Write like a man
…is what I do. According to two different web programmes that supposedly deduce your gender from the way you write. I submitted a blog post and the results were quite unabashedly male. I’ve been thinking about this because I have to review Interior Decoration which is an anthology of poetry by Indian women. It makes one think about the femaleness of writing and so on.
In other news, I’ve been adopted by cats. To be more exact, two cats (a male and a female) came into the house one morning, and sneaked into a cupboard. She went into labour and two hours later, Dobby was slapped by a white paw when he went sniffing to see what the odd smell was. He went hysterical. So did I.
A, who is an expert on cats unlike the two of us, was summoned. He found one grey-white Tommy in there and promptly escorted him out. We came back into the room. Dobby went sniffing again. Another white paw emerged, and then a fully-formed, much-bristling mother cat. There was a litter of three in there, behind my lovely collection of bags.
We could hardly put the babies out in the cold and rain so we realised we’d have to court danger for a while (sworn enemies under one roof and all that). We bundled mother and children into an old suitcase and made place for them upstairs in the TV room. There was one tiny incident which ended with Dobby getting his face swiped. He was taken off to the vet for Tetanus shots and thought he was being punished for guarding the house from enemies. All morning, he lay around the house looking bewildered at what life had tossed him.
Now that door stays closed, we guard their separation like hawks (or parents or zoo keepers), and we have stopped watching movies. The universe makes choices for you.
After six weeks, when they have stopped nursing, we will put some or all up for adoption. I say some because I’m harbouring tiny hopes of keeping one of them if I can persuade the grown-up dog and the child cat to be friends. The adults don’t have much of a chance since they started off so badly. But isn’t she cute?
Meanwhile I’m trying to stay loving but detached and write my second collection. Like a man, I’m told.






August 11th, 2010 at 2:57 PM
The part where you went from beautifully describing how cats and dogs have been sworn enemies but maybe their offsprings can be taught otherwise, to and “awwww” kinda “isn’t she cute?” question – I declare you write like a woman, web based programs notwithstanding!
All the best with the cats! I remember Ads trying very hard to convince me to keep a cat just because I didn’t want to keep a dog alone at home!
August 12th, 2010 at 11:58 PM
Aww aww aww aww aww. LOVE LOVE LOVE. There is nothing I love more than cats except cats and dogs in the same house. Please please don’t turn them away. Where will they go? Whatever will they do? Oh I wish I was your neighbour right now. Or your husband so I could live with you. Or wife, so you can keep writing like a man.
August 17th, 2010 at 10:51 AM
@Saurabh: That’s like a woman? You think?
Thanks! We’re going to need the wishes.
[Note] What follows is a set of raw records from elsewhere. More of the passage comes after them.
ML-r2SCAN gives C and Ta on each other's sites in Ta8C5 (space group P63mc) (charge: 0) a formation energy of a pair of neighbouring anti-site defects of 11.5 eV.
ML-r²SCAN+rVV10 predicts that Sc(0001) bonded to corundum-type Al2O3(11−20) (remark: this method failed a lab check) has an ideal work of separation (W_sep) of 2.5 J m⁻².
an ML model of the study of a defect (r²SCAN, against HSE06's band edges) gives chromium at the bismuth position in Ba2ErBiO6 (space group C2/m, monoclinic) (remark: further charges may be stable) a defect formation energy E_f (EF at midgap, most favorable chemical potentials) of 1.2 eV.
ML-r2SCAN gives a stack with a mixed oxide of zirconium (75%) and gallium (25%) between amorphous SiO2 and amorphous HfO2 (remark: a learned potential made the glass; this method failed a lab check; the HfO2 is largely crystalline) a threshold voltage shift of -0.05 V.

Machine-learning estimates for known or invented materials (not calculations):

ML-r²SCAN gives orthorhombic Zr3CuPd4Ca2 (Amm2) a DOS(E_F) of 0.686 per eV per atom.

ML-r²SCAN predicts that BaRhSiN (P4/nmm) has a DOS(E_F) of 0.105 per eV per atom.

ML-r²SCAN gives CsCl-type CdEu a DOS(E_F) of 0.76 per eV per atom.

ML-r²SCAN gives orthorhombic Mo4Ta3Zr3O22 (Cmmm) a DOS(E_F) of 0.107 per eV per atom.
## Sr₃Al₂N₄ [C2/c, no. 15], (101)-oriented surface, from the bulk band edges
ML-HSE results
VBM depth below vacuum: 2.83 eV

## GaAs₀.₀₆₂₅P₀.₈₁₂₅Sb₀.₁₂₅/Al₀.₃₁₂₅In₀.₆₈₇₅P interface, strained to AlAs (001)
ML-HSE06 + SOC results
remark: this method failed a lab check
CBM of In₀.₆₈₇₅Al₀.₃₁₂₅P relative to GaAs₀.₀₆₂₅P₀.₈₁₂₅Sb₀.₁₂₅: 0.14 eV

## R-3m PtTe(0001)/P-4m2 AlGaAs₂(100) [zincblende (110)] contact
ML-r²SCAN+rVV10 with HSE06 band edges results
remark: this method failed a lab check
electron Schottky barrier: 1.13 eV

## β-In₀.₂₅Al₀.₇₅GaO₃/β-Al₀.₂₅In₀.₅Ga₁.₂₅O₃ interface, strained to β-Al₀.₂₅Ga₁.₇₅O₃ (−201)
an ML model of a dielectric-dependent hybrid + SOC results
remark: this method failed a lab check
CBM of β-Al₀.₂₅In₀.₅Ga₁.₂₅O₃ relative to β-Al₀.₇₅In₀.₂₅GaO₃: -0.58 eV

Dobby is still being fiercely against the idea.
@GirlontheBridge: Come, be my wife.
August 29th, 2010 at 12:07 AM
“awwww” kinda “ sooooooooooooo cute..
September 6th, 2010 at 2:00 PM
@Asad: The cats, I’m assuming. And not the fact that I write like a man?
September 17th, 2010 at 8:18 AM
I love this post. Not just what you wrote, but mainly the way you wrote it. It’s amazing.
I don’t like cats. Or animals in general, actually. A cat got into my apartment a couple of days ago and refused to leave. My roommate and I maintained a distance of at least 5 feet at all times and did our best to make it leave by stamping on the ground. The only response we got was a very disdainful look (once). Then the cat completely ignored our existence and went on playing with the crap it found on our floor.
We finally made it leave by luring it outside with a bowl of milk.
September 17th, 2010 at 8:19 AM
Oh and I love that you’ve named your dog Dobby. It’s an awesome name.